The United Nations anti-drugs body has said opium production in Myanmar shot up 46 per cent from 2006 to 2007, but the military-ruled nation continues to insist that it is on track to be drugs-free by 2014.

"Action was taken against 385 persons – 317 men and 68 women in 236 cases," the junta-run New Light of Myanmar newspaper said.

Police, customs and the military also seized 105 kilograms (231 pounds) of opium, 1.6 kilograms of heroin, 138,550 stimulant tablets and smaller quantities of other narcotics and chemicals in July, it added.

Myanmar's mountainous and lawless border regions once hid swathes of poppy fields which fed most of the world's opium habit well into the 1990s.

Under pressure from governments including close ally China, Myanmar eventually began a campaign in the 1990s to eradicate the crop, and soon Afghanistan took its mantle as the world's top opium producer.

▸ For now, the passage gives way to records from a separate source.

r²SCAN+rVV10 gives Ca3AlSb3 (Pnma) a density ρ of 4.15 g/cc, a formation energy with respect to competing phases of -13 meV per atom and a crystal binding energy relative to isolated atoms of 3.70 eV per atom. As measured, it has a density of 4.14 g/cm³ (orthorhombic, calculated from X-ray cell). DFT-r2SCAN predicts that InMg2AgTe4 (#121) has a density ρ of 4.78 g/cc, a formation energy with respect to competing phases of 8 meV per atom and a crystal binding energy relative to isolated atoms of 2.93 eV per atom. DFT-r2SCAN predicts that Y11Mg9Co4 (Cmmm) has a density ρ of 3.99 g/cc, a formation energy with respect to competing phases of 19 meV per atom, a crystal binding energy relative to isolated atoms of 3.42 eV per atom and an electronic DOS g(EF) of 0.74 per eV per atom. DFT-r2SCAN predicts that Al2PdTc (#123) has a density ρ of 7.71 g/cc, a formation energy with respect to competing phases of -5 meV per atom, a crystal binding energy relative to isolated atoms of 5.10 eV per atom and an electronic DOS g(EF) of 0.47 per eV per atom. DFT-r2SCAN gives Rb3SiO3NH2 (#2) a density ρ of 3.63 g/cc, a formation energy with respect to competing phases of -7 meV per atom and a crystal binding energy relative to isolated atoms of 4.16 eV per atom. DFT-r2SCAN gives Co4MnTa (#216) a density ρ of 10.62 g/cc, a formation energy with respect to competing phases of 39 meV per atom, a crystal binding energy relative to isolated atoms of 5.14 eV per atom and an electronic DOS g(EF) of 0.85 per eV per atom. r²SCAN0 predicts that SnPt7Ca8F48 (#148) has a density ρ of 4.68 g/cc and a formation energy with respect to competing phases of 0 meV per atom. vdW-DF3-opt2 predicts that lead diselenide (PbSe2) (#164) has a density ρ of 7.69 g/cc, a formation energy with respect to competing phases of 241 meV per atom and an electronic DOS g(EF) of 0.73 per eV per atom. r²SCAN+rVV10 predicts that Al3Pd3ZrY2 (#38) has a density ρ of 6.51 g/cc, a formation energy with respect to competing phases of 26 meV per atom, a crystal binding energy relative to isolated atoms of 5.20 eV per atom and an electronic DOS g(EF) of 0.62 per eV per atom. r²SCAN+rVV10 gives Bi2K3I6Br3 (#164) a density ρ of 4.22 g/cc, a formation energy with respect to competing phases of 76 meV per atom and a crystal binding energy relative to isolated atoms of 2.55 eV per atom. optB86b-vdW gives silicon monotelluride (SiTe) (#160) a density ρ of 5.16 g/cc and a formation energy with respect to competing phases of 192 meV per atom. r²SCAN+rVV10 gives thallium indium sulfide-III a density ρ of 6.71 g/cc, a formation energy with respect to competing phases of -30 meV per atom and a crystal binding energy relative to isolated atoms of 3.50 eV per atom.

{"compound": "gaseous WCl5(SMe)", "system": "name: pentachloro(methanethiolato)tungsten", "method": "binary-encounter-Bethe (BEB) theory on Hartree-Fock orbitals with an ωB97M-V threshold", "remark": "not checked against measurements; Hartree-Fock's electronic state may differ from DFT's", "maximum total electron ionization cross section σ_max [Å²]": 24.8, "E(σ_max) for electron-impact ionization [eV]": 72}
{"compound": "gaseous Ta(NMe2)3", "method": "PBE0-D3(BJ)", "singlet–triplet gap, E(triplet) − E(singlet) [kJ/mol]": 15.4}
{"compound": "the reaction CH3CH2OH* → CH3CH2O* + H* on Ru(0001) precovered with 1.9 (Cp) per nm²", "system": "1.59 nm² cell", "method": "optB88-vdW//rev-vdW-DF2", "remark": "not checked against measurements", "reaction energy with each species adsorbed separately [eV]": -0.65}
{"compound": "gas-phase dissociative ionization e⁻ + TeMe(SiH3) → Te(SiH3)⁺ + CH3 + 2 e⁻", "method": "B2GP-PLYP-D3(BJ)//ωB97X-D3(BJ)", "remark": "not checked against measurements", "thermochemical reaction threshold ΔE(0 K) [eV]": 10.60}
{"compound": "bare TiN(100)", "system": "reaction [C3H7O]* + Ru(EtCp)2 → EtCp* + [C3H7O]Ru(EtCp) (Ru(EtCp)2 = bis(ethylcyclopentadienyl)ruthenium) at a full inhibitor layer of isopropanol (bound by iPrOH → C3H7O* + ½ H2; 5.0 per nm²), less one molecule per cell,, 1.78 nm² cell, gas at 10 Pa", "method": "transition-state theory on rev-vdW-DF2//r2SCAN+rVV10", "remark": "not checked against measurements; from a constrained structure, not a true saddle; with estimated vibrations", "log10 of the surface reaction rate constant relative to the adsorbed state, k in s⁻¹, T = 250 °C": -44.2}
{"compound": "Ge", "space_group": "Fd-3m", "system": "in uniaxial strain normal to (111), lateral lattice held", "method": "RPBE", "true stress σ at a tensile strain of 16.5% [GPa]": 10.7, "true stress σ at a tensile strain of 18% [GPa]": 10.6, "true stress σ at a tensile strain of 18.8% [GPa]": 10.5, "true stress σ at a tensile strain of 19.5% [GPa]": 10.1, "true stress σ at a tensile strain of 21% [GPa]": 9.45}
{"compound": "surface reaction AlH3* + CoCl2* ⟶ AlH3Cl* + CoCl* on the Al/Co-terminated CoAl(110) slab", "method": "r2SCAN+rVV10//rev-vdW-DF2", "remark": "the same calculation in rev-vdW-DF2 missed its lab check; the energy of spin polarization is rev-vdW-DF2's; the program warned about an electronic state; may be too high, as its change with spin is borrowed; only an estimate, as no saddle converged; the slab's lower magnetic state isn't used", "barrier height from the separately adsorbed reactants [eV]": 0.17}
{"compound": "InGaZnO4 (amorphous, low density, 5.24 g/cm³)", "system": "In atom (bonded to 4 O; 3.94 Å from the defect) at an O vacancy (charge 0; the missing O was bonded to 1 In, 1 Ga and 1 Zn; nearest metals Zn at 1.7 Å, In at 1.7 Å, Ga at 2.8 Å, In at 3.1 Å and Ga at 3.3 Å)", "method": "LAK on r2SCAN geometries", "remark": "such values missed their lab check, which had only other elements; a learned potential made the glass; the sign means little, as η is near 1", "¹¹⁵In quadrupolar coupling constant C_Q [MHz]": 278}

But after a few years of steep decline, opium production in Myanmar has risen once again.

A UN Office on Drugs and Crime report last year blamed high-level collusion and corruption for the rise, while activists across the border in Thailand say the crop substitution programmes for poor farmers have not been successful.

The military-ruled nation, meanwhile, has become a hub for methamphetamine production, with convoys of high-tech trucks ferrying chemicals and mobile laboratories under the cover of Myanmar's dense jungle, experts said.